Archive for the ‘kernel’ Category

Writing a new memory device - /dev/clipboard

April 29th, 2021

This article contains code for how to implement a simple device driver in the kernel. The quality of this code is... proof of concept quality. If you're planning to do serious kernel development please don't use this code as a starting point.

Today we're going to use what we learned last time about /dev/null and take it to the next level. We're going to write a new memory device in the kernel. We will call it /dev/clipboard. No, it's not an existing device. Go ahead and check on your system! :)

Why the name /dev/clipboard? Because our new device will work just like a clipboard does. First you write bytes to it, and those bytes are saved. Later you come back and read from the device and it gives you back the same bytes. If you write to it again you overwrite what was there before. (This is not one of those fancy clipboards with multiple slots where you can choose which slot to retrieve.)

Here's a demo of how it works:

# save to clipboard
$ echo "abc 123" > /dev/clipboard 

# retrieve from clipboard
$ cat /dev/clipboard
abc 123

For convenience we will also print a message to the kernel log whenever someone writes to or reads from the clipboard:

$ dmesg  # just after the 'echo' command
Saved 8 bytes to /dev/clipboard

$ dmesg  # just after the 'cat' command
Returned 8 bytes from /dev/clipboard

Pretty neat, huh? Being able to just add a feature to the kernel like that. :cool:

We'll do all our work in drivers/char/mem.c, right next to where /dev/null and the other /dev/xxx memory device drivers live.

First, let's think about where the user's bytes will be kept.. they obviously have to be kept somewhere by the kernel, in the kernel's own memory. We'll keep it simple here and just use a static array of a fixed size. That means we're placing this array in one of the data segments of the kernel's binary, a segment that will be loaded and available at runtime. We'll use 4096 bytes as the size of the array, and that means we're adding 4kb to the kernel's memory footprint (so we don't want to make it too big):

#define CLIPBOARD_BUFSIZE 4096
static char clipboard_buffer[CLIPBOARD_BUFSIZE];
static size_t clipboard_size = 0;

CLIPBOARD_BUFSIZE is a macro that decides how big the fixed array is - a constant. clipboard_buffer is the array itself.

clipboard_size is a variable that reflects how many bytes of user data the array currently holds. This will change every time we write to the clipboard.

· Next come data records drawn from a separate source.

NTi(110) surface, 4.5 Å thin film by PBE → D(E) averaged from about 0.2 eV below to about 0.2 eV above E_F 0.574 states/eV per atom
SeTeZr [R3m, #160] by LDA+SOC (remark: doubtful) → D(E) averaged from about 0.2 eV below to about 0.2 eV above E_F 0.401 states/eV per atom
Cu, (111) thin film, thickness ≈ 10 Å, Ir substituted for the outermost Cu by PBEsol → D(E) averaged from about 0.2 eV below to about 0.2 eV above E_F 0.793 states/eV per atom
GeMn(001) surface [P2₁3, #198], 4.7 Å thin film by rSCAN → D(E) averaged from about 0.2 eV below to about 0.2 eV above E_F 0.492 states/eV per atom, electron spin polarization in an energy window around E_F 16.60 %, largest on-site spin moment 3.189 μ_B
beta-AuSe(010) surface, 3.8 Å thin film by r²SCAN → D(E) averaged from about 0.2 eV below to about 0.2 eV above E_F 0.201 states/eV per atom
Si₂V(001) surface [Fddd, #70], 12.5 Å thin film by PBE → D(E) averaged from about 0.2 eV below to about 0.2 eV above E_F 0.725 states/eV per atom
AgInTi₂(110) surface [P4mm, #99], 7.0 Å thin film by optB88-vdW → D(E) averaged from about 0.2 eV below to about 0.2 eV above E_F 1.427 states/eV per atom
hexagonal close-packed Pb(10-10) surface, 12.0 Å thin film by r²SCAN (remark: doubtful) → D(E) averaged from about 0.2 eV below to about 0.2 eV above E_F 0.491 states/eV per atom
Si2CGe [P3m1], (11-20) surface, 8.6 Å film by PBEsol → D(E) averaged from about 0.2 eV below to about 0.2 eV above E_F 0.180 states/eV per atom
Pd [Fm-3m], (111) surface, 13.7 Å film by optB88-vdW → D(E) averaged from about 0.2 eV below to about 0.2 eV above E_F 2.297 states/eV per atom
Ag₃Pd(11-20) surface [P-6m2, #187], 7.0 Å thin film by PBEsol → D(E) averaged from about 0.2 eV below to about 0.2 eV above E_F 0.448 states/eV per atom
CaSi₂, (11-20) thin film, approximately 8 Å thick by PBEsol → D(E) averaged from about 0.2 eV below to about 0.2 eV above E_F 0.338 states/eV per atom
Ba₂N(11-20) surface [R-3m, #166], 11.8 Å thin film by r²SCAN → D(E) averaged from about 0.2 eV below to about 0.2 eV above E_F 0.365 states/eV per atom
rock salt CV(001) surface [Fm-3m, #225], 10.3 Å thin film by r²SCAN → D(E) averaged from about 0.2 eV below to about 0.2 eV above E_F 0.540 states/eV per atom
Fe(111) surface [Fm-3m, #225], 9.8 Å thin film by PBE (remark: doubtful) → D(E) averaged from about 0.2 eV below to about 0.2 eV above E_F 1.796 states/eV per atom
Ru2Al3, (001) film, about 7 Å thick, with Cu for the outermost Al by PBE → D(E) averaged from about 0.2 eV below to about 0.2 eV above E_F 1.117 states/eV per atom
face-centered cubic Ru(111) surface, 6.5 Å thin film by r2SCAN+rVV10 → D(E) averaged from about 0.2 eV below to about 0.2 eV above E_F 0.903 states/eV per atom
CTaTi(11-20) surface [R3m, #160], 7.7 Å thin film by PBEsol → D(E) averaged from about 0.2 eV below to about 0.2 eV above E_F 0.910 states/eV per atom
GeSTe₃ [Cm, #8], free-standing 2D crystal, 2-layer-thick film by LDA → D(E) averaged from about 0.2 eV below to about 0.2 eV above E_F 0.302 states/eV per atom
BaMgSi(100) surface [P4/nmm, #129], 11.5 Å thin film by PBEsol → D(E) averaged from about 0.2 eV below to about 0.2 eV above E_F 0.326 states/eV per atom
AgMg₂, (001) thin film, approximately 10 Å thick by PBEsol → D(E) averaged from about 0.2 eV below to about 0.2 eV above E_F 0.321 states/eV per atom
Ge₂Hf₃(100) surface [P4/mbm, #127], 7.1 Å thin film by PBEsol → D(E) averaged from about 0.2 eV below to about 0.2 eV above E_F 1.075 states/eV per atom
ordered Ga₀.₅Al₀.₅Sb(010) surface [Cm, #8], 5.6 Å thin film by r²SCAN (remark: doubtful) → D(E) averaged from about 0.2 eV below to about 0.2 eV above E_F 0.331 states/eV per atom
MoN₂Ti [P-6m2, #187] by r²SCAN → D(E) averaged from about 0.2 eV below to about 0.2 eV above E_F 0.399 states/eV per atom, average Fermi velocity 4.667 10⁵ m/s
ordered WSe₀.₂₅Te₁.₇₅ [Pm, #6], free-standing 2D crystal, 2-layer-thick film by LDA → D(E) averaged from about 0.2 eV below to about 0.2 eV above E_F 0.223 states/eV per atom
SrHg [Pm-3m], (110) surface, 11.4 Å film by RPBE → D(E) averaged from about 0.2 eV below to about 0.2 eV above E_F 0.669 states/eV per atom
Ca₂N₂W(010) surface [C2/m, #12], 5.2 Å thin film by RPBE → D(E) averaged from about 0.2 eV below to about 0.2 eV above E_F 0.447 states/eV per atom
CNNb₂(100) surface [Imm2, #44], 7.5 Å thin film by r²SCAN → D(E) averaged from about 0.2 eV below to about 0.2 eV above E_F 0.676 states/eV per atom
CTa₂, (10-10) thin film, thickness ≈ 8 Å, V substituted for the outermost Ta by PBE → D(E) averaged from about 0.2 eV below to about 0.2 eV above E_F 0.690 states/eV per atom, electron spin polarization in an energy window around E_F 21.53 %, largest on-site spin moment 1.278 μ_B
ordered NiGe₀.₅Si₀.₅ [P2₁, #4] by PBE → D(E) averaged from about 0.2 eV below to about 0.2 eV above E_F 0.367 states/eV per atom
SiTi(010) surface [Cmmm, #65], 16.4 Å thin film by LDA → D(E) averaged from about 0.2 eV below to about 0.2 eV above E_F 0.633 states/eV per atom
CoMoTa₂(110) surface [Fm-3m, #225], 4.5 Å thin film by LDA → D(E) averaged from about 0.2 eV below to about 0.2 eV above E_F 1.308 states/eV per atom, largest on-site spin moment 0.002 μ_B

Okay, that's it for storage. Now let's turn to how we tell the kernel that this new device exists. We'll add it to the bottom of the list of devices implemented in this file:

static const struct memdev {
	const char *name;
	umode_t mode;
	const struct file_operations *fops;
	fmode_t fmode;
} devlist[] = {
	 [DEVMEM_MINOR] = { "mem", 0, &mem_fops, FMODE_UNSIGNED_OFFSET },
	 [2] = { "kmem", 0, &kmem_fops, FMODE_UNSIGNED_OFFSET },
	 [3] = { "null", 0666, &null_fops, 0 },
	 [4] = { "port", 0, &port_fops, 0 },
	 [5] = { "zero", 0666, &zero_fops, 0 },
	 [7] = { "full", 0666, &full_fops, 0 },
	 [8] = { "random", 0666, &random_fops, 0 },
	 [9] = { "urandom", 0666, &urandom_fops, 0 },
	[11] = { "kmsg", 0644, &kmsg_fops, 0 },
	[12] = { "clipboard", 0666, &clipboard_fops, 0 },
};

And we need to populate a file_operations struct. This is how we tell the kernel what a user can actually do with this new device. In our case, we want the user to be able to open it, read from it, or write to it, then close it. To achieve that we just need to implement a read and a write function. We can populate the other fields with stub functions that do nothing:

static const struct file_operations clipboard_fops = {
	.llseek		= null_lseek,
	.read		= read_clipboard,
	.write		= write_clipboard,
	.read_iter	= read_iter_null,
	.write_iter	= write_iter_null,
	.splice_write = splice_write_null,
};

Alright, we need a read function and a write function. Let's start with write first, because it's what the user will use first. What does the write function need to do?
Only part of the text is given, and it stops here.